Browse this website Close this menu
This data is related to World War 1
2nd Corporal

John William Saxton

Service Number 261
Military Unit 1st Coy Australian Tunnelling Corps (AIF)
Date of birth Unknown
Date of Death 25 Apr 1917 (22 Years Old)
Place of Birth Radford, Nottingham
Employment, Education or Hobbies Newsagent from paper stand (C. 1911) farmer (Australian Aechives)
Family History

John William Saxton was the son Thomas Butler Saxton and Elizabeth Chadburn who married in the Grantham area of Lincolnshire in 1885. Their children included: Alice Maud (b.1886), Ellen Miriam (b.1887), Henry Butler (b.1889), Florence Elizabeth (b.1891/d.1893), Elsie Winifred (b.1893) and John William (b.1895). The Saxton family lived at: 25 Middlemore Yard, Bluegate, Grantham [C.1891]; 43 Dorset Street, Radford [Radford St Peter’s Church christening of John William Saxton in 1895 & C.1901]; 68 Garfield Road, Radford [C.1911]. However Thomas Butler Saxton who worked as wine merchant’s porter in Grantham, died aged 33 in 1896; less than a year after John William was born. His widow didn’t remarry and the 1901 and 1911 censuses she states that she was working as a charwoman. A death notice for Corporal John William Saxton gave his mother’s address as either 90 or 99 Hartley Road, Nottingham [n.e.p.12.5.1917]. The post-war address for her in the CWGC records was 4 Churchville, Old Radford. Elizabeth Saxton, lived to the age of 95, dying in Nottingham in 1958.
++++++++++++++++++++
THE TASK
According to the biographical page on John William Saxton, in what year did his parents marry in the Grantham area of Lincolnshire?
++++++++++++++++++++
First-principles data

At the rVV10 level, LuSc3C2F4 (Cm, #8) shows an atomic volume of 13.7 Å³/atom.
In experiments on Bi2Se2Te (alloy, R-3m), the band gap is 0.25 eV (ARPES at 10-80 K). At the PBEsol+D3(BJ) level, Bi2Se2Te (R3m) (remark: doubtful: the gap is so narrow that the bands may be crossed or inverted) shows a calculated band gap of 0.06 eV.
At the BLYP level, Ti3WAl2 (P4/mmm, #123) shows a formation energy of -0.31 eV atom⁻¹.
At the DFT-LDA level, RbK3Na2P2 (P3m1, #156) shows a reciprocal of the direction-averaged inverse hole effective mass of 0.975 m_0.
At the HSE06 hybrid DFT level, Pd5Ni (P4/mmm, #123) shows a net magnetic moment μ of 0.54 μB per atom.
According to rVV10, PoTeCl2 (C2/m) (remark: doubtful) has a reciprocal of the direction-averaged inverse hole effective mass of 1.833 m_0.
At the DFT-LDA level, CsRb2I3 (P-3m1, #164) shows a formation energy of -2.04 eV atom⁻¹.
At the r²SCAN0 level, KSrSb (P4/nmm, #129) (constrained to the KCaSb lattice) shows an absorption edge at α = 10 μm⁻¹ of 3.471 eV, a reflectance at 589 nm of 17.38 %, a n(589 nm) of 2.430, an extinction coefficient k at 589 nm of 0.000, a n(193 nm) of 1.168 and an extinction coefficient k at 193 nm of 1.678.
crystal, space group, system, theory, result
tetragonal Sn₂Nb, "I4/mmm, #139", -, AM05, N(E) within ~0.2 eV of EF 0.390 states/eV per atom; mean Fermi velocity ⟨vF⟩ 5.835 10⁵ m/s
monoclinic Sc₃SiSe₂(010) slab, "C2/c, #15", 5.7 Å film, DFT-LDA, N(E) within ~0.2 eV of EF 0.611 states/eV per atom
rhombohedral InScTe₂, "R3̄m, #166", -, GGA-PBEsol, N(E) within ~0.2 eV of EF 0.228 states/eV per atom; mean Fermi velocity ⟨vF⟩ 3.164 10⁵ m/s; shear modulus (VRH average) 24.66 GPa; isotropic Young's modulus in the Voigt–Reuss–Hill (VRH) scheme 60.77 GPa; elastic constant C11 67.64 GPa; elastic constant C12 18.03 GPa
PtPdTe3Se, P3m1, "sheet, 3 layers", MS-B86bl, N(E) within ~0.2 eV of EF 0.441 states/eV per atom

DFT results

The reaction HfCpCl3 → Hf(C5H5)Cl2* + Cl* (HfCpCl3 = trichloro(cyclopentadienyl)hafnium) on clean TiN(100) surface (simulation cell cross-section 1.16 nm²) was studied in r2SCAN+rVV10, where its Bader charge of the reacting Ti atom at the transition state equals 1.80 e, its Bader charge of the reacting Hf atom at the transition state equals 2.09 e and its Bader charge of the reacting Cl atom at the transition state equals -0.74 e. The etch step PF3(g) → F (on 1 Ti) + PF2 (on 1 O and 1 Ti) (PF3 breaking its P-F bond) on bare anatase TiO2(101) (1.16 nm² cell) was studied in r2SCAN+rVV10 (remark: charges from the smooth valence density), where its Bader charge of the reacting Ti atom at the transition state equals 2.36 e, its Bader charge of the reacting O atom at the transition state equals -1.20 e, its Bader charge of the reacting P atom at the transition state equals 2.29 e and its Bader charge of the reacting F atom at the transition state equals -0.73 e. The reaction EtOH → OEt* + H* (by O-H scission; EtOH = ethanol) on bare C54-phase TiSi<sub>2</sub>(001) (simulation cell cross-section 1.57 nm²) was studied in r2SCAN+rVV10 (remark: the slab has a lower form), where its Bader charge of the reacting Ti atom at the transition state equals 1.43 e, its Bader charge of the reacting Si atom at the transition state equals -0.47 e, its Bader charge of the reacting O atom at the transition state equals -1.14 e and its Bader charge of the reacting H atom at the transition state equals 0.12 e.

BePb₃STe₃ (R3m, No. 160) / DFT-LDA / heat of formation -0.24 eV/atom
manganese monotelluride (MnTe) (P6₃mc, No. 186), in the CdTe lattice / PET-OMat-S (machine-learned potential) (remark: without LO-TO splitting) / ω_max(Γ) 142 cm⁻¹; vs experiment: MnTe (F-43m): highest zone-centre phonon = 190 cm⁻¹ (film, 17 K, Raman scattering)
++++++++++++++++++++
ANSWER FOR THIS EXERCISE
1885